### Problem
The data below holds a line containing "PET-OMat-S+D3(BJ) (machine-learned potential)" and a line containing "SevenNet-0 (machine-learned potential)"; please quote exactly those two lines and every line between them, and nothing else.

[Dataset Boundary: Start]

DFT-PBE run on monoclinic Ti2HfN3 (C2/c, monoclinic), (010) face, film 4.6 angstroms in thickness finished: electron work function = 3.22 eV
DFT-PBEsol run on triclinic SnAuPt3La2Si3 (P1, triclinic) finished: average distance from Sn to its 4 nearest neighbors = 2.620 Å
DFT-PBEsol run on monoclinic Ga2InAlP3As (Pm, monoclinic), neutral As vacancy (V_As), 32-atom cell, chemical potentials of the pure elements finished: formation enthalpy = 2.57 eV
revPBE+D3(BJ) run on zinc-blende CdTe (F-43m), (110) surface, 7.0 Å film (remark: doubtful: it includes the strain energy of another functional's geometry) finished: surface energy = 0.44 J/m2
vdW-DF run on rhombohedral Al2CuAg (R3m, rhombohedral) finished: computed bandgap = 0.00 eV
PET-OMat-S+D3(BJ) (machine-learned potential) run on tetragonal cadmium(II) chloride (P-4m2, tetragonal), substitutional Cu impurity at the Cd site (Cu_Cd), site fraction 1/8 finished: substitutional energy = 2.15 eV
SevenNet-0 (machine-learned potential) run on CdZn5Se6 (P3m1) finished: bulk modulus B = 54 GPa
DFT-r2SCAN run on cubic cesium lead tribromide (Pm-3m, cubic) finished: cell length a = 5.937 Å, density = 4.600 g cm⁻³, mean distance to the closest neighbouring atom = 3.215 Å, average distance from Br to its 2 nearest neighbors = 2.969 Å; vs measured: a = 5.874 Å (perovskite, high-temperature form); CsPbBr3 (orthorhombic, Pnma): density 4.86 g/cm³
HSE06@PBE run on rock salt lead(II) telluride, (110) face, film 4.6 angstroms in thickness finished: EA = 3.35 eV; vs measured: PbTe (Fm-3m): electron affinity 4.6 eV (photoemission)
DFT-PBE run on monoclinic Ti2Zr2HfN5 (Cm, monoclinic), substitutional C impurity at the N site (C_N) (next to 1 Hf, 1 Ti and 4 Zr), site fraction 1/15 finished: density of states N(E) averaged over approximately E_F ± 0.4 eV = 0.369 states/eV per atom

[Dataset Boundary: End]

### Final answer
PET-OMat-S+D3(BJ) (machine-learned potential) run on tetragonal cadmium(II) chloride (P-4m2, tetragonal), substitutional Cu impurity at the Cd site (Cu_Cd), site fraction 1/8 finished: substitutional energy = 2.15 eV
SevenNet-0 (machine-learned potential) run on CdZn5Se6 (P3m1) finished: bulk modulus B = 54 GPa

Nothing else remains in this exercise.